▸ **Exercise aim**: Look below for the line containing "Q: What does HSE06@PBE give for La5YO9" and the line containing "to E_F 5.730"; repeat exactly those two lines and all lines between them, and nothing else.

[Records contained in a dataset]
= Beginning of Section =

K2LaNpS4 in P2/m was studied in r2SCAN+rVV10, where its hole effective mass along the b axis equals 2.1 mₑ.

monoclinic GaAlIn2PAs3 (#8) / SCAN+rVV10 / volume 24.5 A^3/atom
In4NP2As (R3m), at 8 GPa / GFN1-xTB (tight binding) / volume 22.0 A^3/atom
Ti3TaIn2 (P-3m1) / r2SCAN / volume 18.3 A^3/atom
tetragonal ZnBe2MgS4 (#111) / LDA / volume 16.8 A^3/atom
TiNbVBi (I4/mmm) / PBEsol / volume 17.7 A^3/atom
tetragonal PbNiCa (#129) / PBEsol / volume 22.7 A^3/atom
Pd2Si3 (P63/mmc), +2.4% uniaxial strain along [0001] / r2SCAN / volume 15.8 A^3/atom
tetragonal HgNa2SiSe4 (#121) / HSE06 / volume 28.3 A^3/atom
NaAgZnSnS4 (I-4) / BLYP / volume 26.4 A^3/atom
AuZn2Ge (P63/mmc) / SevenNet-l3i5 (machine-learned potential) / volume 17.8 A^3/atom
monoclinic Mg2Si2Bi3Sb (#5) / r2SCAN / volume 32.3 A^3/atom
monoclinic CoTe5 (#10), at 2 GPa / r2SCAN / volume 27.5 A^3/atom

{"formula": "ZnMgLi₂N₂", "sg": "R3m", "xc": "r2SCAN+rVV10 with independent particles and HSE06's gap, at 589 nm", "birefringence Δn at 589 nm for a photon energy below the direct gap": 0.014, "refractive index at 589 nm (for photon energies below the direct gap)": 2.32}
{"formula": "ScAgS₂", "sg": "Pnma", "xc": "r2SCAN with independent particles and HSE06's gap, at 589 nm", "birefringence Δn at 589 nm for a photon energy below the direct gap": 0.114, "refractive index at 589 nm (for photon energies below the direct gap)": 2.94}
{"formula": "barium disulfide", "sg": "I4/mcm", "xc": "r2SCAN+rVV10 with independent particles and HSE06's gap, at 589 nm", "birefringence Δn at 589 nm for a photon energy below the direct gap": 0.197, "refractive index at 589 nm (for photon energies below the direct gap)": 2.34}
{"formula": "Li2Ge3ON4", "sg": "Pca21", "xc": "r2SCAN+rVV10 with independent particles and HSE06's gap, at 589 nm", "birefringence Δn at 589 nm for a photon energy below the direct gap": 0.025, "refractive index at 589 nm (for photon energies below the direct gap)": 2.08}
{"formula": "Sn₃SiS₂F₆", "sg": "P31m", "xc": "r2SCAN+rVV10 with independent particles and HSE06's gap, at 589 nm", "birefringence Δn at 589 nm for a photon energy below the direct gap": 0.217, "refractive index at 589 nm (for photon energies below the direct gap)": 2.58}
{"formula": "PtCs₂S₂", "sg": "Immm", "xc": "r2SCAN+rVV10 with independent particles and HSE06's gap, at 589 nm", "birefringence Δn at 589 nm for a photon energy below the direct gap": 0.667, "refractive index at 589 nm (for photon energies below the direct gap)": 2.47}
{"formula": "BaSi₂Se₅", "sg": "Fd3̄m", "xc": "r2SCAN+rVV10 with independent particles and HSE06's gap, at 589 nm", "birefringence Δn at 589 nm for a photon energy below the direct gap": 0.000}
{"formula": "CdYRbSe₃", "sg": "Cmcm", "xc": "r2SCAN with independent particles and HSE06's gap, at 589 nm", "birefringence Δn at 589 nm for a photon energy below the direct gap": 0.164, "refractive index at 589 nm (for photon energies below the direct gap)": 2.44}
{"formula": "K₃Nb₃O₁₂B₂", "sg": "P31m", "xc": "r2SCAN with independent particles and HSE06's gap, at 589 nm", "birefringence Δn at 589 nm for a photon energy below the direct gap": 0.001, "refractive index at 589 nm (for photon energies below the direct gap)": 2.03}
{"formula": "AlPSe₄", "sg": "I222", "xc": "r2SCAN+rVV10 with independent particles and HSE06's gap, at 589 nm", "birefringence Δn at 589 nm for a photon energy below the direct gap": 0.243, "refractive index at 589 nm (for photon energies below the direct gap)": 2.45}
{"formula": "trigonal cesium antimony chloride", "sg": "P3̄m1", "xc": "r2SCAN+rVV10 with independent particles and HSE06's gap, at 589 nm", "birefringence Δn at 589 nm for a photon energy below the direct gap": 0.012, "refractive index at 589 nm (for photon energies below the direct gap)": 2.12}
{"formula": "Ti₂O₆Te", "sg": "P31m", "xc": "r2SCAN with independent particles and HSE06's gap, at 589 nm", "birefringence Δn at 589 nm for a photon energy below the direct gap": 0.274, "refractive index at 589 nm (for photon energies below the direct gap)": 2.33}
{"formula": "BeBaS₂", "sg": "I4̄m2", "xc": "r2SCAN+rVV10 with independent particles and HSE06's gap, at 589 nm", "birefringence Δn at 589 nm for a photon energy below the direct gap": 0.049, "refractive index at 589 nm (for photon energies below the direct gap)": 2.50}
{"formula": "NbTaRb₂N₄", "sg": "I4̄", "xc": "r2SCAN+rVV10 with independent particles and HSE06's gap, at 589 nm", "birefringence Δn at 589 nm for a photon energy below the direct gap": 0.002, "refractive index at 589 nm (for photon energies below the direct gap)": 2.48}
{"formula": "Ge2Cl3F", "sg": "Cm", "xc": "r2SCAN+rVV10 with independent particles and HSE06's gap, at 589 nm", "birefringence Δn at 589 nm for a photon energy below the direct gap": 2.150, "refractive index at 589 nm (for photon energies below the direct gap)": 2.76}
{"formula": "delafossite copper gallium oxide", "xc": "r2SCAN+rVV10 with independent particles and HSE06's gap, at 589 nm", "birefringence Δn at 589 nm for a photon energy below the direct gap": 0.284, "refractive index at 589 nm (for photon energies below the direct gap)": 2.22}
{"formula": "Ti₂Ga₅CuO₁₂", "sg": "Pbam", "xc": "r2SCAN with independent particles and HSE06's gap, at 589 nm", "birefringence Δn at 589 nm for a photon energy below the direct gap": 0.138, "refractive index at 589 nm (for photon energies below the direct gap)": 2.14}
{"formula": "Sr₄LiB₃N₆", "sg": "Im3̄m", "xc": "r2SCAN with independent particles and HSE06's gap, at 589 nm", "birefringence Δn at 589 nm for a photon energy below the direct gap": 0.000, "refractive index at 589 nm (for photon energies below the direct gap)": 2.03}
{"formula": "titanyl sulfate", "sg": "Pnma", "xc": "r2SCAN with independent particles and HSE06's gap, at 589 nm", "birefringence Δn at 589 nm for a photon energy below the direct gap": 0.161, "refractive index at 589 nm (for photon energies below the direct gap)": 1.92}
{"formula": "β-tetraphosphorus pentasulfide", "xc": "r2SCAN+rVV10 with independent particles and HSE06's gap, at 589 nm", "birefringence Δn at 589 nm for a photon energy below the direct gap": 0.268, "refractive index at 589 nm (for photon energies below the direct gap)": 2.64}
{"formula": "HgBaO₂", "sg": "R3̄m", "xc": "r2SCAN+rVV10 with independent particles and HSE06's gap, at 589 nm", "birefringence Δn at 589 nm for a photon energy below the direct gap": 0.324, "refractive index at 589 nm (for photon energies below the direct gap)": 1.95}
{"formula": "vacancy-ordered double perovskite Cs2SnCl6", "sg": "Fm-3m", "xc": "r2SCAN+rVV10 with independent particles and HSE06's gap, at 589 nm", "birefringence Δn at 589 nm for a photon energy below the direct gap": 0.000, "refractive index at 589 nm (for photon energies below the direct gap)": 1.77}
{"formula": "tetragonal barium tetrafluorostannate", "xc": "r2SCAN with independent particles and HSE06's gap, at 589 nm", "birefringence Δn at 589 nm for a photon energy below the direct gap": 0.081, "refractive index at 589 nm (for photon energies below the direct gap)": 1.78}
{"formula": "Hg₃SiS₂F₆", "sg": "P3̄m1", "xc": "r2SCAN+rVV10 with independent particles and HSE06's gap, at 589 nm", "birefringence Δn at 589 nm for a photon energy below the direct gap": 0.178, "refractive index at 589 nm (for photon energies below the direct gap)": 2.01}
{"formula": "ilmenite-type SnTiO₃", "sg": "R3̄", "xc": "r2SCAN+rVV10 with independent particles and HSE06's gap, at 589 nm", "birefringence Δn at 589 nm for a photon energy below the direct gap": 0.198, "refractive index at 589 nm (for photon energies below the direct gap)": 2.52}
{"formula": "Hg₂Ge₂O₅", "sg": "C2", "xc": "r2SCAN with independent particles and HSE06's gap, at 589 nm", "birefringence Δn at 589 nm for a photon energy below the direct gap": 0.406, "refractive index at 589 nm (for photon energies below the direct gap)": 2.03}
{"formula": "Rb2O2", "sg": "Immm", "xc": "r2SCAN+rVV10 with independent particles and HSE06's gap, at 589 nm", "birefringence Δn at 589 nm for a photon energy below the direct gap": 0.132, "refractive index at 589 nm (for photon energies below the direct gap)": 1.64}
{"formula": "Ti₃O₃N₂", "sg": "Cmcm", "xc": "r2SCAN with independent particles and HSE06's gap, at 589 nm", "birefringence Δn at 589 nm for a photon energy below the direct gap": 0.409, "refractive index at 589 nm (for photon energies below the direct gap)": 2.81}
{"formula": "HgBaS₂", "sg": "R3̄m", "xc": "r2SCAN+rVV10 with independent particles and HSE06's gap, at 589 nm", "birefringence Δn at 589 nm for a photon energy below the direct gap": 0.506, "refractive index at 589 nm (for photon energies below the direct gap)": 2.06}
{"formula": "cadmium metaarsenate", "sg": "P3̄1m", "xc": "r2SCAN with independent particles and HSE06's gap, at 589 nm", "birefringence Δn at 589 nm for a photon energy below the direct gap": 0.052, "refractive index at 589 nm (for photon energies below the direct gap)": 1.92}
{"formula": "SnNbCl7", "sg": "Cm", "xc": "r2SCAN+rVV10 with independent particles and HSE06's gap, at 589 nm", "birefringence Δn at 589 nm for a photon energy below the direct gap": 0.133, "refractive index at 589 nm (for photon energies below the direct gap)": 2.31}
{"formula": "tristrontium aluminate", "sg": "I4/mmm", "xc": "r2SCAN with independent particles and HSE06's gap, at 589 nm", "birefringence Δn at 589 nm for a photon energy below the direct gap": 0.026, "refractive index at 589 nm (for photon energies below the direct gap)": 1.82}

DFT results

Q: What does HSE06@PBE give for La5YO9 (space group Cm)?
A: The calculated width of the largest electronic gap close to E_F is 5.744 eV and the calculated gap between the highest occupied and lowest unoccupied levels is 5.744 eV.

Task: estimate the RPBE result for the neutral V_{Si} defect in stishovite (SiO2) (24-atom supercell) (remark: doubtful: the moment doesn't fit the electron count, so bands are partly filled on this k-mesh).
Answer: calculated width of the largest electronic gap close to E_F 5.730 eV and calculated gap between the highest occupied and lowest unoccupied levels 0.000 eV
When undoped SiO2 (P42/mnm) is measured, the optical gap is 8.75 eV (single crystal, 290 K, optical absorption threshold).

Task: estimate the LDA result for the Bi_{Ti} defect in Sr3HfTi2O9 (space group P-3m1) (substitution level 1/4).
Answer: calculated width of the largest electronic gap close to E_F 1.128 eV and calculated gap between the highest occupied and lowest unoccupied levels 0.000 eV

Q: What does BLYP give for the neutral V_{C} defect (site 1 of 6) in ordered Sn0.5Si0.5C (space group P3m1) (36-atom supercell) (remark: doubtful: the moment doesn't fit the electron count, so bands are partly filled on this k-mesh)?
A: The calculated width of the largest electronic gap close to E_F is 0.321 eV and the calculated gap between the highest occupied and lowest unoccupied levels is 0.000 eV.

Q: What does HSEsol give for the neutral Si_{C} defect (site 1 of 6) in PbSi5C6 (space group P3m1) (36-atom supercell)?
A: The calculated width of the largest electronic gap close to E_F is 0.865 eV and the calculated gap between the highest occupied and lowest unoccupied levels is 0.865 eV.

Q: What does HSE06 give for Sr substituting for Ca in CaB6 (space group Pm-3m) (1 in 4)?
A: The calculated width of the largest electronic gap close to E_F is 0.366 eV and the calculated gap between the highest occupied and lowest unoccupied levels is 0.366 eV.
Measurements on undoped CaB6 (Pm-3m) find a band gap of 1.0 eV.

Q: What does LDA give for AlBN2 (space group P3m1)?
A: The calculated width of the largest electronic gap close to E_F is 4.098 eV and the calculated gap between the highest occupied and lowest unoccupied levels is 4.098 eV.

Q: What does r2SCANh give for the Sb_{N} defect in layered hexagonal ScN (substitution level 1/16)?
A: The calculated width of the largest electronic gap close to E_F is 0.903 eV and the calculated gap between the highest occupied and lowest unoccupied levels is 0.903 eV.
Experiment gives undoped ScN (rock salt, Fm-3m) a band gap of 1.2 eV (ARPES).

Q: What does RPBE give for a sheet of Al2SeS?
A: The calculated width of the largest electronic gap close to E_F is 2.133 eV and the calculated gap between the highest occupied and lowest unoccupied levels is 2.133 eV.

Q: What does r2SCAN give for NaSrIn3P4 (space group P-43m)?
A: The calculated width of the largest electronic gap close to E_F is 0.639 eV and the calculated gap between the highest occupied and lowest unoccupied levels is 0.639 eV.

Task: estimate the HSE06@PBE result for the neutral V_{Ge} defect (next to 1 Ge and 2 P) in NaGe3P3 (space group Pmc2_1) (28-atom supercell) (remark: doubtful: the cell, or its vacuum, may be too small for this result).
Answer: calculated width of the largest electronic gap close to E_F 1.773 eV and calculated gap between the highest occupied and lowest unoccupied levels 1.773 eV
In the lab, undoped NaGe3P3 (Pmc21) shows a band gap of 2.06 eV (powder, diffuse reflectance).

Task: estimate the HSE06 result for 2H-SiC (space group P6_3mc) (biaxially strained by -0.5% in the (0001) plane).
Answer: calculated width of the largest electronic gap close to E_F 3.122 eV and calculated gap between the highest occupied and lowest unoccupied levels 3.122 eV
Measurements on unstrained SiC (2H, P63mc) find a band gap of 3.3 eV (indirect).

Task: estimate the LDA result for the In_{Cd} defect in cubic perovskite CsCdF3 (space group Pm-3m) (substitution level 1/8).
Answer: calculated width of the largest electronic gap close to E_F 2.798 eV and calculated gap between the highest occupied and lowest unoccupied levels 0.000 eV

Q: What does PBE give for the F_{O} defect (site 2 of 4) in Na2La2Si3O10 (space group I4/mmm) (10% F-doped)?
A: The calculated width of the largest electronic gap close to E_F is 2.072 eV and the calculated gap between the highest occupied and lowest unoccupied levels is 0.000 eV.

Q: What does HSE06@PBE give for a neutral O vacancy (2-fold site) in InAlO3 (space group R32) (40-atom cell)?
A: The calculated width of the largest electronic gap close to E_F is 2.235 eV and the calculated gap between the highest occupied and lowest unoccupied levels is 2.235 eV.

Task: estimate the HSE06 result for the neutral Co_{Ag} defect in AgCoO2 (space group R-3m) (28-atom supercell).
Answer: calculated width of the largest electronic gap close to E_F 1.875 eV, calculated gap between the highest occupied and lowest unoccupied levels 1.875 eV, cell spin magnetic moment 2 μ_B and largest single-site spin moment (m_max) 2.088 μ_B

Task: estimate the mBJ result for cubic SrSnO3 (space group Pm-3m).
Answer: calculated width of the largest electronic gap close to E_F 2.747 eV and calculated gap between the highest occupied and lowest unoccupied levels 2.747 eV
In experiments on SrSnO3 (perovskite, Pnma), the optical gap is 4.06 eV.

Task: estimate the HSE06 result for ordered WS1.5Se0.5 (space group P-3m1).
Answer: calculated width of the largest electronic gap close to E_F 1.211 eV and calculated gap between the highest occupied and lowest unoccupied levels 1.211 eV

Task: estimate the r2SCAN result for the N_{O} defect (site 3 of 4) in ZnSiO3 (space group Imm2) (substitution level 1/30).
Answer: calculated width of the largest electronic gap close to E_F 1.602 eV and calculated gap between the highest occupied and lowest unoccupied levels 1.573 eV

Q: What does PBEsol give for a neutral Mg vacancy (site 2 of 4) in Mg6O5S (space group P2/m) (24-atom cell) (remark: doubtful: the moment doesn't fit the electron count, so bands are partly filled on this k-mesh)?
A: The calculated width of the largest electronic gap close to E_F is 2.788 eV and the calculated gap between the highest occupied and lowest unoccupied levels is 0.000 eV.

Task: estimate the HSE06 result for the Sb_{Se} defect (site 1 of 2) in WSeS (space group C2/m) (substitution level 1/8).
Answer: calculated width of the largest electronic gap close to E_F 1.286 eV and calculated gap between the highest occupied and lowest unoccupied levels 0.000 eV
Measurements on WSeS (P3m1) find an optical gap of 1.89 eV (film, 1 layer, 4 K, reflectance contrast and photoluminescence).

Q: What does HSE06@PBE give for the neutral F_{i} defect in ordered Rb0.5K0.5AlF4 (space group Cmmm) (24-atom supercell)?
A: The calculated width of the largest electronic gap close to E_F is 5.839 eV, the calculated gap between the highest occupied and lowest unoccupied levels is 3.700 eV, the cell spin magnetic moment is 1 μ_B and the largest single-site spin moment (m_max) is 0.449 μ_B.

Task: estimate the HSE06 result for Si3GeO8 (space group C2).
Answer: calculated width of the largest electronic gap close to E_F 6.840 eV and calculated gap between the highest occupied and lowest unoccupied levels 6.840 eV

Q: What does GLLB-SC give for 2H-WS2?
A: The calculated width of the largest electronic gap close to E_F is 1.528 eV and the calculated gap between the highest occupied and lowest unoccupied levels is 1.528 eV.
When it is measured, the band gap is 1.4 eV (layered van der Waals crystal, 300 K, ionic liquid-gated ambipolar transistor transfer curves).

Task: estimate the AM05 result for ordered Li3OCl0.5Br0.5 (space group P4/mmm).
Answer: calculated width of the largest electronic gap close to E_F 4.691 eV and calculated gap between the highest occupied and lowest unoccupied levels 4.691 eV

Q: What does optB88-vdW give for WSTe (space group P-3m1) (under -2.25% of biaxial strain in the (0001) plane (on the ordered crystal's own axes))?
A: The calculated width of the largest electronic gap close to E_F is 0.557 eV and the calculated gap between the highest occupied and lowest unoccupied levels is 0.557 eV.

Q: What does mBJ give for the neutral Zn_{Mg} defect in MgZn2Se3 (space group P3m1) (24-atom supercell)?
A: The calculated width of the largest electronic gap close to E_F is 2.908 eV and the calculated gap between the highest occupied and lowest unoccupied levels is 2.908 eV.

Q: What does LDA give for Bi substituting for S in Ga2SeS (space group P-6m2) (1 in 8)?
A: The calculated width of the largest electronic gap close to E_F is 0.882 eV and the calculated gap between the highest occupied and lowest unoccupied levels is 0.000 eV.

Task: estimate the PBE result for the Ga_{Sn} defect in Sn2TiGeSe8 (space group P-4) (substitution level 1/4).
Answer: calculated width of the largest electronic gap close to E_F 0.907 eV and calculated gap between the highest occupied and lowest unoccupied levels 0.000 eV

= End of Section =

▸ **Response box**:
Q: What does HSE06@PBE give for La5YO9 (space group Cm)?
A: The calculated width of the largest electronic gap close to E_F is 5.744 eV and the calculated gap between the highest occupied and lowest unoccupied levels is 5.744 eV.

Task: estimate the RPBE result for the neutral V_{Si} defect in stishovite (SiO2) (24-atom supercell) (remark: doubtful: the moment doesn't fit the electron count, so bands are partly filled on this k-mesh).
Answer: calculated width of the largest electronic gap close to E_F 5.730 eV and calculated gap between the highest occupied and lowest unoccupied levels 0.000 eV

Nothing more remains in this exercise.